Marshman has promised to release a crime report of the incident as early as Tuesday, July 5, saying that while he regrets the incident, it was considered unproven in an internal investigation. He plans to release his entire personnel file as well.

"Being a chief, you get an extra level of scrutiny, so it makes sense to me," he said of the disclosure plan.

'I wish it never happened'

The document, obtained Friday under Oregon's public-records law, sheds new light on the criminal investigation that preceded an internal one. It shows that the incident was alleged to have occurred when the stepson was 16, in 2002. Marshman's recollection of the incident also differs in other ways from what the boy and his mother told Detective Karen Mack.

Marshman's then-stepson told Mack that an argument broke out because Marshman instructed the stepson to turn off a light, and the boy, angry that Marshman didn't turn it off himself, called him an expletive.

The two were alone. There were no witnesses.

Marshman allegedly asked the boy to repeat what he had said, then "grabbed the victim by his neck, choking him and pushing him up against the wall and then dropped him," according to the document.

The stepson, who was 20 at the time of the investigation, told the detective that he couldn't speak after the alleged choking and had a loss of breath temporarily.

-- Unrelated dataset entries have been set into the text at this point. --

Relaxed structures: I4/mcm Zr2Si(001) on Fm-3m TiC(100)

1 cell of Zr2Si(001) on 5 of TiC(100), with [010] along [01-3]; the film is strained by +3.3% and +3.3% in the plane and −1.9% along its normal. The learned potential PET-MAD placed the film on the substrate, for up to three pairs of terminations. DFT then relaxed up to 6 Å on each side of the interface, with the rest of the substrate held and the rest of the film rigid, and the same atoms of each slab alone.

The interface (30 C, 10 Si, 30 Ti and 20 Zr atoms), relaxed in r2SCAN+rVV10:
90
Lattice="3.0589 6.1178 0 -6.1178 3.0589 0 0 0 38.4" pbc="T T F"
C -0.001 0 6.853
C -3.06 3.059 6.853
C -0.001 3.059 6.853
C -3.06 6.118 6.853
C -0.001 6.118 6.853
Ti -1.531 1.53 6.954
Ti -4.59 4.589 6.954
Ti -1.531 4.589 6.954
Ti 1.528 4.589 6.954
Ti -1.531 7.648 6.954
Ti -0.001 0.002 9.043
C -1.531 1.529 9.027
Ti -3.06 3.061 9.043
Ti -0.001 3.061 9.043
C -4.59 4.588 9.027
C -1.531 4.588 9.027
C 1.528 4.588 9.027
Ti -3.06 6.12 9.043
Ti -0.001 6.12 9.043
C -1.531 7.647 9.027
Ti -1.531 1.532 11.188
C -3.059 3.058 11.18
C 0 3.058 11.18
Ti -4.589 4.591 11.188
Ti -1.531 4.591 11.188
Ti 1.528 4.591 11.188
C -3.059 6.117 11.18
C 0 6.117 11.18
C 3.059 6.117 11.18
Ti -1.53 7.65 11.188
Ti 0.003 0.004 13.334
Ti -3.056 3.057 13.334
Ti -0.001 3.06 13.325
Ti -3.062 6.122 13.334
Ti -0.004 6.116 13.334
C -1.53 7.648 13.325
C -1.529 1.535 13.361
C -4.593 4.591 13.361
C -1.526 4.588 13.361
C 1.528 4.585 13.361
C -0.015 0.016 15.516
Ti -1.52 1.53 15.475
C -3.044 3.074 15.516
Ti -4.588 4.599 15.475
Ti -1.53 4.579 15.475
Ti 1.519 4.59 15.475
C -3.074 6.104 15.516
C 0.014 6.103 15.515
Ti -1.53 7.648 15.452
C 0 3.06 15.58
C -1.53 7.648 17.446
Ti -0.001 0.004 17.578
Ti -3.056 3.061 17.577
Ti -3.062 6.117 17.578
Ti 0.001 6.116 17.578
Ti 0 3.06 17.661
C -1.543 1.533 17.816
C -4.591 4.576 17.816
C -1.527 4.603 17.816
C 1.543 4.587 17.816
Si -1.529 7.648 19.252
Zr -1.941 1.512 20.113
Zr -4.569 4.178 20.113
Zr 1.942 4.607 20.113
Zr -1.547 5.001 20.113
Si 0.001 3.06 21.446
Si -1.528 7.648 21.608
Zr -0.096 0.483 22.77
Zr -2.576 3.157 22.77
Zr 0.097 5.637 22.77
Zr -3.54 6.023 22.77
Si 0.001 3.06 24.059
Si -1.528 7.649 24.086
Zr -2.014 1.445 25.348
Zr -4.503 4.105 25.349
Zr 2.016 4.674 25.349
Zr -1.612 5.076 25.349
Si -1.529 7.648 26.616
Si -0.001 3.06 26.677
Zr -0.081 0.491 27.969
Zr -2.57 3.143 27.971
Zr 0.084 5.629 27.97
Zr -3.549 6.037 27.972
Si -1.529 7.648 29.181
Si 0.001 3.059 29.308
Zr -2.082 1.474 30.452
Zr -4.532 4.031 30.455
Zr 2.084 4.648 30.455
Zr -1.581 5.141 30.456
Si -1.525 7.644 31.618

The strained slab of I4/mcm Zr2Si(001) alone (10 Si and 20 Zr atoms), relaxed in r2SCAN+rVV10:
30
Lattice="3.0589 6.1178 0 -6.1178 3.0589 0 0 0 25.6" pbc="T T F"
Si -1.525 7.65 6.533
Zr -2.063 1.471 7.689
Zr -4.52 4.055 7.691
Zr 2.071 4.654 7.689
Zr -1.59 5.129 7.691
Si 0.004 3.062 8.807
Si -1.525 7.651 8.937
Zr -0.08 0.486 10.171
Zr -2.572 3.147 10.172
Zr 0.089 5.638 10.171
Zr -3.538 6.037 10.172
Si 0.004 3.063 11.5
Si -1.526 7.651 11.52
Zr -2.011 1.448 12.798
Zr -4.5 4.107 12.8
Zr 2.019 4.676 12.8
Zr -1.609 5.078 12.799
Si 0.002 3.062 14.128
Si -1.526 7.651 14.066
Zr -0.079 0.493 15.419
Zr -2.567 3.145 15.421
Zr 0.087 5.631 15.42
Zr -3.546 6.039 15.423
Si -1.526 7.65 16.631
Si 0.004 3.061 16.759
Zr -2.079 1.476 17.903
Zr -4.529 4.033 17.905
Zr 2.087 4.65 17.905
Zr -1.578 5.143 17.906
Si -1.522 7.647 19.068

The interface (30 C, 10 Si, 30 Ti and 20 Zr atoms), relaxed in r2SCAN+rVV10:
90
Lattice="3.0589 6.1178 0 -6.1178 3.0589 0 0 0 38.4" pbc="T T F"
C -0.001 0 6.963
C -3.06 3.059 6.963
C -0.001 3.059 6.963
C -3.06 6.118 6.963
C -0.001 6.118 6.963
Ti -1.531 1.53 7.064
Ti -4.59 4.589 7.064
Ti -1.531 4.589 7.064
Ti 1.528 4.589 7.064
Ti -1.531 7.648 7.064
C -1.531 1.529 9.136
C -4.59 4.588 9.136
C -1.531 4.588 9.136
C 1.528 4.588 9.136
C -1.531 7.647 9.136
Ti -0.001 0.002 9.153
Ti -3.06 3.061 9.153
Ti -0.001 3.061 9.153
Ti -3.06 6.12 9.153
Ti -0.001 6.12 9.153
Ti -1.531 1.532 11.297
C -3.059 3.058 11.289
C 0 3.058 11.289
Ti -4.589 4.591 11.297
Ti -1.531 4.591 11.297
Ti 1.528 4.591 11.297
C -3.059 6.117 11.289
C 0 6.117 11.289
C 3.059 6.117 11.289
Ti -1.53 7.65 11.297
Ti -3.071 3.073 13.434
Ti 0.013 3.072 13.434
Ti -0.014 6.107 13.434
Ti -3.048 9.164 13.434
C -1.53 1.53 13.474
C -4.585 4.591 13.466
C -1.532 4.593 13.466
C 1.53 4.585 13.466
Ti -3.06 6.119 13.452
C -1.534 7.647 13.466
Ti -1.53 1.53 15.473
C -0.009 0.011 15.639
C -3.051 3.05 15.639
C -0.011 3.051 15.639
Ti -4.598 4.594 15.592
Ti -1.535 4.58 15.593
Ti 1.533 4.598 15.593
C 0.009 6.127 15.639
Ti -1.521 7.644 15.593
C -3.06 6.119 15.665
Ti -3.081 3.098 17.692
Ti 0.037 3.08 17.692
Ti -3.06 6.119 17.729
Ti -0.039 6.097 17.692
Ti -3.039 9.139 17.692
C -4.602 4.585 17.84
C -1.526 4.576 17.84
C 1.525 4.602 17.84
C -1.517 7.652 17.84
C -1.529 1.53 18.92
Zr -1.497 4.053 20.059
Zr -5.125 4.556 20.059
Zr 1.497 5.126 20.059
Zr -0.994 7.68 20.059
Si -1.53 1.53 21.316
Si -3.059 6.119 21.255
Zr 0.475 3.154 22.633
Zr -3.154 3.535 22.633
Zr -0.476 6.024 22.633
Zr -2.965 8.702 22.633
Si -1.53 1.53 23.933
Si -3.059 6.119 23.916
Zr -1.448 4.111 25.207
Zr -5.067 4.508 25.207
Zr 1.446 5.067 25.206
Zr -1.05 7.73 25.207
Si -1.53 1.529 26.502
Si -3.059 6.118 26.504
Zr 0.479 3.149 27.813
Zr -3.149 3.539 27.815
Zr -0.48 6.03 27.814
Zr -2.97 8.696 27.814
Si -1.531 1.53 29.054
Si -3.06 6.118 29.055
Zr -1.539 4.074 30.39
Zr -5.104 4.603 30.392
Zr 1.536 5.099 30.39
Zr -1.018 7.636 30.393
Si -1.53 1.528 31.462
Si -3.062 6.118 31.463

The strained slab of I4/mcm Zr2Si(001) alone (10 Si and 20 Zr atoms), relaxed in r2SCAN+rVV10:
30
Lattice="3.0589 6.1178 0 -6.1178 3.0589 0 0 0 25.6" pbc="T T F"
Zr -1.421 4.121 7.161
Zr -5.06 4.493 7.161
Zr 1.43 5.073 7.161
Zr -1.049 7.76 7.161
Si -1.525 1.538 8.222
Si -3.054 6.127 8.222
Zr 0.491 3.136 9.562
Zr -3.123 3.555 9.562
Zr -0.483 6.058 9.562
Zr -2.986 8.699 9.562
Si -1.525 1.538 10.921
Si -3.054 6.127 10.918
Zr -1.444 4.119 12.203
Zr -5.062 4.516 12.203
Zr 1.451 5.075 12.202
Zr -1.046 7.738 12.203
Si -1.525 1.537 13.497
Si -3.054 6.126 13.5
Zr 0.484 3.156 14.809
Zr -3.144 3.547 14.81
Zr -0.475 6.038 14.809
Zr -2.965 8.704 14.809
Si -1.526 1.538 16.049
Si -3.055 6.126 16.05
Zr -1.534 4.082 17.386
Zr -5.1 4.611 17.388
Zr 1.541 5.107 17.385
Zr -1.014 7.644 17.389
Si -1.525 1.536 18.457
Si -3.057 6.126 18.459

The interface (30 C, 10 Si, 30 Ti and 20 Zr atoms), relaxed in r2SCAN+rVV10:
90
Lattice="3.0589 6.1178 0 -6.1178 3.0589 0 0 0 38.4" pbc="T T F"
C -0.001 0 7.326
C -3.06 3.059 7.326
C -0.001 3.059 7.326
C -3.06 6.118 7.326
C -0.001 6.118 7.326
Ti -1.531 1.53 7.427
Ti -4.59 4.589 7.427
Ti -1.531 4.589 7.427
Ti 1.528 4.589 7.427
Ti -1.531 7.648 7.427
Ti -0.001 0.002 9.516
C -1.531 1.529 9.5
Ti -3.06 3.061 9.516
Ti -0.001 3.061 9.516
C -4.59 4.588 9.5
C -1.531 4.588 9.5
C 1.528 4.588 9.5
Ti -3.06 6.12 9.516
Ti -0.001 6.12 9.516
C -1.531 7.647 9.5
Ti -1.531 1.532 11.661
C -3.059 3.058 11.653
C 0 3.058 11.653
Ti -4.589 4.591 11.661
Ti -1.531 4.591 11.661
Ti 1.528 4.591 11.661
C -3.059 6.117 11.653
C 0 6.117 11.653
C 3.059 6.117 11.653
Ti -1.53 7.65 11.661
C -1.53 1.533 13.828
Ti -3.052 3.052 13.777
Ti 0 3.067 13.797
C -4.585 4.596 13.842
C -1.525 4.587 13.845
C 1.533 4.593 13.818
Ti -3.061 6.131 13.8
Ti 0.003 6.118 13.812
Ti 3.053 6.107 13.801
C -1.536 7.644 13.827
Ti -1.495 1.535 15.931
C -3.058 3.066 15.945
Ti -4.578 4.597 15.884
Ti -1.541 4.598 15.929
Ti -1.535 7.632 15.934
C 0.016 0.03 15.978
C 0.006 3.058 16.044
Ti 1.513 4.588 15.97
C -3.054 6.1 16.041
C -0.018 6.12 16.001
Ti -3.063 2.926 17.928
Ti 0.013 0.045 18.027
C 1.545 4.643 18.027
Ti -0.002 6.151 18.088
C -1.521 1.548 18.235
Ti 0.003 3.1 18.17
Ti -3.047 6.197 18.158
C -1.558 7.67 18.245
C -1.536 4.575 18.502
C -4.519 4.537 18.719
Si 1.66 4.992 19.84
Si -2.938 4.171 19.884
Zr -1.527 1.593 20.583
Zr -1.77 8.272 20.608
Zr -0.839 5.296 20.905
Zr -4.693 5.681 21.048
Si -2.922 3.701 22.235
Si 1.684 5.211 22.273
Zr -0.375 3.607 23.495
Zr -5.523 3.76 23.465
Zr -2.828 6.276 23.496
Zr 0.045 7.238 23.453
Si -2.934 3.694 24.76
Si 1.654 5.224 24.763
Zr -1.323 1.687 26.058
Zr -0.925 5.306 26.058
Zr -4.547 5.702 26.057
Zr -1.883 8.202 26.058
Si -2.933 3.693 27.378
Si 1.655 5.222 27.375
Zr -0.365 3.637 28.694
Zr -5.502 3.753 28.695
Zr -2.875 6.261 28.697
Zr 0.067 7.243 28.697
Si -2.933 3.693 29.974
Si 1.654 5.222 29.972
Zr -1.31 1.683 31.113
Zr -0.924 5.315 31.113
Zr -4.56 5.702 31.112
Zr -1.887 8.195 31.11

The strained slab of I4/mcm Zr2Si(001) alone (10 Si and 20 Zr atoms), relaxed in r2SCAN+rVV10:
30
Lattice="3.0589 6.1178 0 -6.1178 3.0589 0 0 0 25.6" pbc="T T F"
Si -2.909 3.724 7.138
Si 1.679 5.254 7.138
Zr -1.382 1.684 8.214
Zr -0.869 5.252 8.214
Zr -4.436 5.765 8.214
Zr -1.89 8.314 8.215
Si -2.909 3.724 9.534
Si 1.68 5.254 9.534
Zr -0.327 3.627 10.79
Zr -5.491 3.822 10.791
Zr -2.812 6.306 10.791
Zr 0.053 7.261 10.79
Si -2.909 3.724 12.102
Si 1.68 5.254 12.104
Zr -1.298 1.717 13.4
Zr -0.9 5.336 13.4
Zr -4.521 5.732 13.399
Zr -1.858 8.232 13.4
Si -2.908 3.723 14.719
Si 1.681 5.252 14.716
Zr -0.34 3.667 16.035
Zr -5.477 3.783 16.036
Zr -2.85 6.291 16.038
Zr 0.093 7.273 16.039
Si -2.908 3.723 17.315
Si 1.679 5.252 17.313
Zr -1.285 1.713 18.455
Zr -0.899 5.345 18.454
Zr -4.535 5.731 18.453
Zr -1.862 8.225 18.452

His mother told police she saw bruising on the boy's neck the next day and "at first she thought the bruises were hickies."

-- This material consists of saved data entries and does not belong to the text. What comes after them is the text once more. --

Relaxed structures: Fm-3m Cu(111) on Cc Ga2Se3(010)

15 cells of Cu(111) on 2 of Ga2Se3(010), with [1-32] along [001]; the film is strained by +2.1% and −0.3% in the plane and −0.4% along its normal. The learned potential PET-MAD placed the film on the substrate, for up to three pairs of terminations. DFT then relaxed up to 6 Å on each side of the interface, with the rest of the substrate held and the rest of the film rigid, and the same atoms of each slab alone.

The interface (Cu90Ga32Se48), relaxed in r2SCAN+rVV10:
170
Lattice="6.6577 0 0 2.3739 12.6542 0 0 0 48" pbc="T T F"
Se 2.2 5.337 7.128
Se 6.716 11.664 7.128
Se 6.774 2.292 7.28
Se 4.632 8.619 7.28
Ga 6.29 0.073 7.735
Ga 4.148 6.401 7.735
Se 3.291 2.235 9.113
Se 7.807 8.562 9.113
Ga 5.602 2.98 9.216
Ga 1.281 6.078 9.196
Ga 3.46 9.307 9.216
Ga 5.796 12.405 9.196
Se 5.573 5.409 9.401
Se 3.431 11.736 9.401
Ga 2.27 3.164 11.139
Ga 6.786 9.491 11.139
Se 6.7 2.112 11.23
Se 2.345 5.493 11.212
Se 4.558 8.439 11.23
Se 6.861 11.82 11.212
Se 3.365 2.11 13.073
Ga 5.58 3.166 13.137
Se 5.708 5.497 13.093
Se 7.881 8.437 13.073
Ga 3.438 9.492 13.137
Se 3.566 11.824 13.093
Se 2.21 5.426 14.955
Ga 4.553 6.135 15.03
Se 6.726 11.754 14.955
Ga 2.412 12.462 15.03
Ga 2.296 2.971 15.102
Ga 6.811 9.298 15.102
Se 6.61 2.263 15.177
Se 4.468 8.59 15.177
Ga 3.322 0.002 16.995
Se 3.45 2.333 17.039
Ga 7.838 6.329 16.995
Se 7.966 8.66 17.039
Se 5.623 5.274 17.059
Se 3.481 11.601 17.059
Se 6.779 2.333 18.926
Se 2.294 5.274 18.906
Se 4.637 8.66 18.926
Se 6.81 11.601 18.906
Ga 6.651 0.002 18.97
Ga 4.509 6.329 18.97
Se 3.281 2.263 20.788
Se 7.797 8.59 20.788
Ga 5.624 2.971 20.863
Ga 1.224 6.135 20.935
Ga 3.482 9.298 20.863
Ga 5.74 12.462 20.935
Se 5.539 5.426 21.01
Se 3.397 11.754 21.01
Ga 2.251 3.166 22.828
Ga 6.767 9.492 22.828
Se 6.694 2.11 22.892
Se 2.379 5.497 22.872
Se 4.552 8.437 22.892
Se 6.895 11.824 22.872
Se 3.38 2.107 24.717
Se 5.727 5.511 24.696
Se 3.592 11.81 24.702
Ga 5.59 3.19 24.794
Se 7.85 8.456 24.766
Ga 3.424 9.489 24.807
Se 2.225 5.499 26.524
Ga 2.256 3.067 26.649
Se 6.725 11.828 26.566
Ga 2.439 12.45 26.636
Ga 4.598 6.115 26.661
Ga 6.72 9.399 26.734
Se 6.619 2.268 26.831
Se 4.419 8.589 26.869
Se 3.518 2.376 28.561
Se 5.683 5.251 28.662
Se 7.827 8.556 28.694
Se 3.529 11.78 28.71
Ga 1.472 5.943 28.808
Ga 6.006 12.526 28.808
Cu 2.544 2.946 30.711
Cu 4.944 3.797 30.722
Cu 2.987 5.508 30.75
Cu 5.932 8.856 30.721
Cu 8.747 12.254 30.686
Cu 2.064 0.44 30.816
Cu 4.503 1.233 30.82
Cu 6.838 2.125 30.821
Cu 7.345 4.619 30.829
Cu 5.353 6.354 30.779
Cu 3.532 8.028 30.815
Cu 8.296 9.719 30.785
Cu 4.04 10.486 30.787
Cu 7.802 7.16 30.914
Cu 6.408 11.391 30.857
Cu 0.63 0.709 32.814
Cu 3.004 1.559 32.811
Cu 5.378 2.425 32.795
Cu 1.133 3.244 32.808
Cu 3.487 4.093 32.765
Cu 5.854 4.937 32.801
Cu 3.945 6.611 32.81
Cu 6.321 7.455 32.824
Cu 4.464 9.164 32.786
Cu 6.827 9.991 32.818
Cu 2.529 10.85 32.782
Cu 4.909 11.688 32.838
Cu 7.322 12.531 32.84
Cu 1.575 5.771 32.878
Cu 2.068 8.329 32.852
Cu 3.925 2.711 34.848
Cu 6.304 3.552 34.844
Cu 3.457 0.177 34.859
Cu 5.833 1.038 34.857
Cu 1.546 1.866 34.858
Cu 2.03 4.384 34.866
Cu 4.395 5.236 34.852
Cu 6.764 6.076 34.875
Cu 2.5 6.929 34.871
Cu 4.865 7.775 34.85
Cu 7.244 8.612 34.865
Cu 2.982 9.467 34.851
Cu 5.353 10.298 34.858
Cu 7.73 11.141 34.868
Cu 3.439 11.987 34.861
Cu 1.994 0.476 36.901
Cu 4.371 1.32 36.901
Cu 6.749 2.163 36.901
Cu 2.469 3.007 36.901
Cu 4.846 3.85 36.901
Cu 7.224 4.694 36.901
Cu 2.943 5.538 36.901
Cu 5.321 6.381 36.901
Cu 7.698 7.225 36.901
Cu 3.418 8.069 36.901
Cu 5.796 8.912 36.901
Cu 8.173 9.756 36.901
Cu 3.893 10.599 36.901
Cu 6.271 11.443 36.901
Cu 8.648 12.287 36.901
Cu 0.548 0.763 38.923
Cu 2.926 1.606 38.923
Cu 5.303 2.45 38.923
Cu 1.023 3.294 38.923
Cu 3.401 4.137 38.923
Cu 5.778 4.981 38.923
Cu 1.498 5.824 38.923
Cu 3.876 6.668 38.923
Cu 6.253 7.512 38.923
Cu 1.973 8.355 38.923
Cu 4.35 9.199 38.923
Cu 6.728 10.043 38.923
Cu 2.448 10.886 38.923
Cu 4.825 11.73 38.923
Cu 7.203 12.573 38.923
Cu 3.388 0.212 40.936
Cu 5.766 1.056 40.936
Cu 1.485 1.899 40.936
Cu 3.863 2.743 40.936
Cu 6.24 3.587 40.936
Cu 1.96 4.43 40.936
Cu 4.337 5.274 40.936
Cu 6.715 6.118 40.936
Cu 2.435 6.961 40.936
Cu 4.812 7.805 40.936
Cu 7.19 8.648 40.936
Cu 2.91 9.492 40.936
Cu 5.287 10.336 40.936
Cu 7.665 11.179 40.936
Cu 3.384 12.023 40.936

The strained slab of Fm-3m Cu(111) alone (Cu90), relaxed in r2SCAN+rVV10:
90
Lattice="6.6577 0 0 2.3739 12.6542 0 0 0 24" pbc="T T F"
Cu 2.084 0.422 6.924
Cu 4.462 1.265 6.924
Cu 6.839 2.109 6.923
Cu 2.559 2.952 6.924
Cu 4.936 3.796 6.923
Cu 7.314 4.64 6.924
Cu 3.034 5.484 6.924
Cu 5.411 6.327 6.924
Cu 7.789 7.171 6.924
Cu 3.508 8.015 6.924
Cu 5.886 8.858 6.924
Cu 8.264 9.702 6.924
Cu 3.983 10.546 6.924
Cu 6.361 11.389 6.924
Cu 8.738 12.233 6.924
Cu 0.632 0.721 8.939
Cu 3.009 1.564 8.94
Cu 5.387 2.409 8.939
Cu 1.107 3.252 8.94
Cu 3.484 4.095 8.939
Cu 5.861 4.939 8.939
Cu 1.581 5.782 8.94
Cu 3.958 6.626 8.939
Cu 6.336 7.47 8.94
Cu 2.056 8.314 8.94
Cu 4.434 9.157 8.94
Cu 6.811 10 8.94
Cu 2.531 10.845 8.939
Cu 4.909 11.688 8.94
Cu 7.286 12.531 8.94
Cu 3.449 0.176 10.974
Cu 5.827 1.021 10.974
Cu 1.547 1.864 10.974
Cu 3.924 2.708 10.974
Cu 6.302 3.551 10.974
Cu 2.022 4.395 10.974
Cu 4.399 5.239 10.974
Cu 6.776 6.082 10.974
Cu 2.496 6.926 10.974
Cu 4.873 7.769 10.974
Cu 7.251 8.613 10.974
Cu 2.971 9.457 10.974
Cu 5.348 10.3 10.974
Cu 7.726 11.143 10.974
Cu 3.445 11.987 10.974
Cu 2 0.473 13.011
Cu 4.378 1.317 13.011
Cu 6.755 2.161 13.011
Cu 2.475 3.004 13.011
Cu 4.852 3.848 13.011
Cu 7.23 4.692 13.011
Cu 2.949 5.535 13.011
Cu 5.327 6.379 13.011
Cu 7.705 7.222 13.011
Cu 3.424 8.066 13.011
Cu 5.802 8.91 13.011
Cu 8.179 9.753 13.011
Cu 3.899 10.597 13.011
Cu 6.277 11.441 13.011
Cu 8.654 12.284 13.011
Cu 0.555 0.76 15.032
Cu 2.932 1.604 15.032
Cu 5.31 2.447 15.032
Cu 1.029 3.291 15.032
Cu 3.407 4.135 15.032
Cu 5.784 4.978 15.032
Cu 1.504 5.822 15.032
Cu 3.882 6.666 15.032
Cu 6.259 7.509 15.032
Cu 1.979 8.353 15.032
Cu 4.356 9.196 15.032
Cu 6.734 10.04 15.032
Cu 2.454 10.883 15.032
Cu 4.831 11.727 15.032
Cu 7.209 12.571 15.032
Cu 3.394 0.21 17.046
Cu 5.772 1.053 17.046
Cu 1.491 1.897 17.046
Cu 3.869 2.74 17.046
Cu 6.246 3.584 17.046
Cu 1.966 4.428 17.046
Cu 4.344 5.271 17.046
Cu 6.721 6.115 17.046
Cu 2.441 6.959 17.046
Cu 4.818 7.802 17.046
Cu 7.196 8.646 17.046
Cu 2.916 9.489 17.046
Cu 5.293 10.333 17.046
Cu 7.671 11.177 17.046
Cu 3.39 12.02 17.046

According to the document, photos were taken of bruising on the stepson's neck, purportedly from the alleged choking by Marshman.

Marshman told the Tribune his marriage was "rocky" at the time and acknowledged that his former stepson did not throw a punch or try to hit him before the cop became physical. However, he feared his "volatile" stepson was going to swing at him during the argument, causing the cop to grab him, according to Marshman.

"I tell him to calm down. He calms down." he recalled in the June 30 interview. "It was an unfortunate incident. I wish it never happened."

'Not a crime in 2002'

The document is a form prepared by the Multnomah County district attorney's office to explain why prosecutors declined to press charges on the case.

It cites a combination of insufficient evidence and that too much time had passed since the incident. It also says one applicable statute had been signed into law only after the alleged choking occurred.

"The level of injury is not sufficient for the felony charge of criminal mistreatment in the first degree. Any misdemeanor charges, such as harassment or attempted criminal mistreatment in the first degree, are beyond the statute of limitations," according to the document. "The victim's description of what occurred fits the current class A misdemeanor crime of strangulation (but) this was not a crime in 2002. It was passed by the Legislature in 2003."

Marshman, for his part, says he never gave his side of the story to investigators on the case. He said he was caught by surprise when investigators approached him about the allegation, and he therefore declined to cooperate at that time. He said investigators made no further effort to interview him.

Rumors circulated

News of the investigation comes at a poor time for Marshman and the bureau, both grappling with short staffing and poor morale among the troops. Officers are still reeling from the removal of former Chief Larry O'Dea and his four assistant chiefs, probed for apparently not properly ordering an investigation of O'Dea's accidental shooting of a friend while camping. A criminal investigation of the shooting is ongoing.

The investigation of Marshman was not well-known, though rumors circulated in early 2007. It's unclear what he shared of the incident with Hales before being named chief.

Former coworkers of Marshman praise his brains, ethics and commitment to the greater good. Retired Capt. C.W. Jensen argues that despite the 14-year-old incident, Portland has the best chief it could at a time when the bureau is struggling with federal Department of Justice requirements in which Marshman is an expert.

"Mike really has a chance to make great changes to the bureau and the community," Jensen says.